What you should do
Among the records below, count the lines where "rock" occurs, and report that total alone.

Provided material
%%
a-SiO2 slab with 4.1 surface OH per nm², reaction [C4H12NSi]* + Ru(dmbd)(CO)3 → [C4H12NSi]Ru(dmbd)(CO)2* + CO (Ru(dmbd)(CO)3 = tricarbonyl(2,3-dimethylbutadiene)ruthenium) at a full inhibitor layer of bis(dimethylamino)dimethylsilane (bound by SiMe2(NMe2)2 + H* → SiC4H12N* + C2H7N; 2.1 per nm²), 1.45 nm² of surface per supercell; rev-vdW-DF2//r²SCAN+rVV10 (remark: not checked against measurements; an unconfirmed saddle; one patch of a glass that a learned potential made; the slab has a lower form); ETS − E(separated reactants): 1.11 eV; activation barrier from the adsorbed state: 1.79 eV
%%
%%
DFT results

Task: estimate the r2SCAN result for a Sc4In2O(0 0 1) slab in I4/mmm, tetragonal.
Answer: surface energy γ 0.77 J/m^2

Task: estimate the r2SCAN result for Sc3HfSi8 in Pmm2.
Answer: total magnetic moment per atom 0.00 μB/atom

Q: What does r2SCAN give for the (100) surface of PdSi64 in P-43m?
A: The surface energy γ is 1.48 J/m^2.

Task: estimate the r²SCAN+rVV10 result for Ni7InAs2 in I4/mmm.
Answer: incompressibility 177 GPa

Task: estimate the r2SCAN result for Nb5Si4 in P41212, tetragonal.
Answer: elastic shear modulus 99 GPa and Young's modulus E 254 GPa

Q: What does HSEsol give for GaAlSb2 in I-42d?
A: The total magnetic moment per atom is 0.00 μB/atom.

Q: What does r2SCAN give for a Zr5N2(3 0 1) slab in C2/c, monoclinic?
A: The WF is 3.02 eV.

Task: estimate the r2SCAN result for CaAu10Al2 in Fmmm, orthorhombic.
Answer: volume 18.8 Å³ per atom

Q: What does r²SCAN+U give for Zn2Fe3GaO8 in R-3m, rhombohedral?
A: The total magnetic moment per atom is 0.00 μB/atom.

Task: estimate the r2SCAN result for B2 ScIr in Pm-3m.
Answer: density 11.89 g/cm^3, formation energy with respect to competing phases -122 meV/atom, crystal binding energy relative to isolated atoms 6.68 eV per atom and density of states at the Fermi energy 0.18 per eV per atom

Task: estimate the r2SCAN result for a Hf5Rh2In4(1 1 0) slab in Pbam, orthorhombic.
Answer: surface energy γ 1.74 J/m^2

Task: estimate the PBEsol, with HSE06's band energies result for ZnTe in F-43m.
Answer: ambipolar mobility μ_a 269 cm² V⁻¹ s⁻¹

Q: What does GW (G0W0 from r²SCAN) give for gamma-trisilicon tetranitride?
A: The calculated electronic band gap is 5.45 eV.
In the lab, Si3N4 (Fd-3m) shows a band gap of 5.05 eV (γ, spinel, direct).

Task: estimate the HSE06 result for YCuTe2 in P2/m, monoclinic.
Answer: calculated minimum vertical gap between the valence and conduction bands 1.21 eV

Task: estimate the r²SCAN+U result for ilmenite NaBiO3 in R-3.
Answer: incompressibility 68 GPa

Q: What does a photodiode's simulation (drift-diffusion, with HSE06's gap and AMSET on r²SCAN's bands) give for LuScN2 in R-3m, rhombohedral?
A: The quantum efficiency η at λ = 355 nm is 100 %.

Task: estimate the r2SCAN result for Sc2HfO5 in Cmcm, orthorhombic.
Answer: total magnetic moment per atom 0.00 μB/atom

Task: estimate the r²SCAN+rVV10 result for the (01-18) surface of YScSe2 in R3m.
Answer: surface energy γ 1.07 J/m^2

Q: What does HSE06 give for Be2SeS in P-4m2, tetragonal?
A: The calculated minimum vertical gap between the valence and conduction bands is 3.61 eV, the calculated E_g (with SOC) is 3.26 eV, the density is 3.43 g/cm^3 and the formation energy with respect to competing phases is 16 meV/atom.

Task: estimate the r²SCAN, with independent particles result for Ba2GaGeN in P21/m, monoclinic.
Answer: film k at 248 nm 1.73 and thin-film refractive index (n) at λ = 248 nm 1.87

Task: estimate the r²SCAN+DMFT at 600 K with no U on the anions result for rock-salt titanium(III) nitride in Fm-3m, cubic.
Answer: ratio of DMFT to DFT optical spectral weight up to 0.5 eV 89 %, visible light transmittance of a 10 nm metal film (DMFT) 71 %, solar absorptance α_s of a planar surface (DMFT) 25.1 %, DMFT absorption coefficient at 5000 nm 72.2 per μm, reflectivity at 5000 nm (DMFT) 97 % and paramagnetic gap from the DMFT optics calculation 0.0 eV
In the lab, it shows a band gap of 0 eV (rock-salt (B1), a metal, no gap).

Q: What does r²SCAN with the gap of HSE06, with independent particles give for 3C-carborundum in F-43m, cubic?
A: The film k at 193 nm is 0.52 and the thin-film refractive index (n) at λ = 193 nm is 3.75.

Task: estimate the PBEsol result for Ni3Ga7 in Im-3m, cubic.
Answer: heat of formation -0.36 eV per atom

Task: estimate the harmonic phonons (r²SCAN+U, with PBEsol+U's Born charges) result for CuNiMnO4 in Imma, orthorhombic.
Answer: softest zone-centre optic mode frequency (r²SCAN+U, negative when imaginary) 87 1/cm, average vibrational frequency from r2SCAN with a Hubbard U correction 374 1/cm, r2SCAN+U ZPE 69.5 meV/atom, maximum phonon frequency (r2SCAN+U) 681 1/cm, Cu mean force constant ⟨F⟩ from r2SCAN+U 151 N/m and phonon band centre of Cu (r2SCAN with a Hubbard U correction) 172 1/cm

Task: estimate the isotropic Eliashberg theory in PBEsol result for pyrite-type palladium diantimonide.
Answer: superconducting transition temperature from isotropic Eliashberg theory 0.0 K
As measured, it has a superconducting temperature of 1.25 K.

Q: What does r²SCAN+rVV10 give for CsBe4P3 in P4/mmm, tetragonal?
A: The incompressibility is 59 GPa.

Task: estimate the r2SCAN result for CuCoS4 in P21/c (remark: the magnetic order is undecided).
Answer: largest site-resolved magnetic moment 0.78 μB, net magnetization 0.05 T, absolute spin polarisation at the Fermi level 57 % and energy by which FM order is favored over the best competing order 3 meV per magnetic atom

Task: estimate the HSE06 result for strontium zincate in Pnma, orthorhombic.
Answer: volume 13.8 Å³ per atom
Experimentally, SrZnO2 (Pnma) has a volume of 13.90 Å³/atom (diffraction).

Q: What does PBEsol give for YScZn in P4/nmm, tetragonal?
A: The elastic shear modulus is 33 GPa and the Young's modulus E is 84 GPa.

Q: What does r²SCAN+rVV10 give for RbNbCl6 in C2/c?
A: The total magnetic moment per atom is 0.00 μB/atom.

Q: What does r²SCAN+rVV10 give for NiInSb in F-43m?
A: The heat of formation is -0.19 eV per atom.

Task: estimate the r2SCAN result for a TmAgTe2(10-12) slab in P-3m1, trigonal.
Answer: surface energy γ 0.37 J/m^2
%%
%%
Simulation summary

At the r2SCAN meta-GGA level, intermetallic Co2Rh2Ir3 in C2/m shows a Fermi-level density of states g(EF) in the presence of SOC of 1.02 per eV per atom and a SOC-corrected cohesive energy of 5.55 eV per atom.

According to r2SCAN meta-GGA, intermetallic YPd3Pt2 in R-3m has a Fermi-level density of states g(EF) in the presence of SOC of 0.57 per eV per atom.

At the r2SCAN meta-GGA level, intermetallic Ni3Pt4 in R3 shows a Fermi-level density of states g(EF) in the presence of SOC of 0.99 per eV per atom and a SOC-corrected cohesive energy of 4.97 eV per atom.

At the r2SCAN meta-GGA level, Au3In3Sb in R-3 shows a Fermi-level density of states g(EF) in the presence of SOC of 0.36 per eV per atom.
%%
Answer to this exercise
2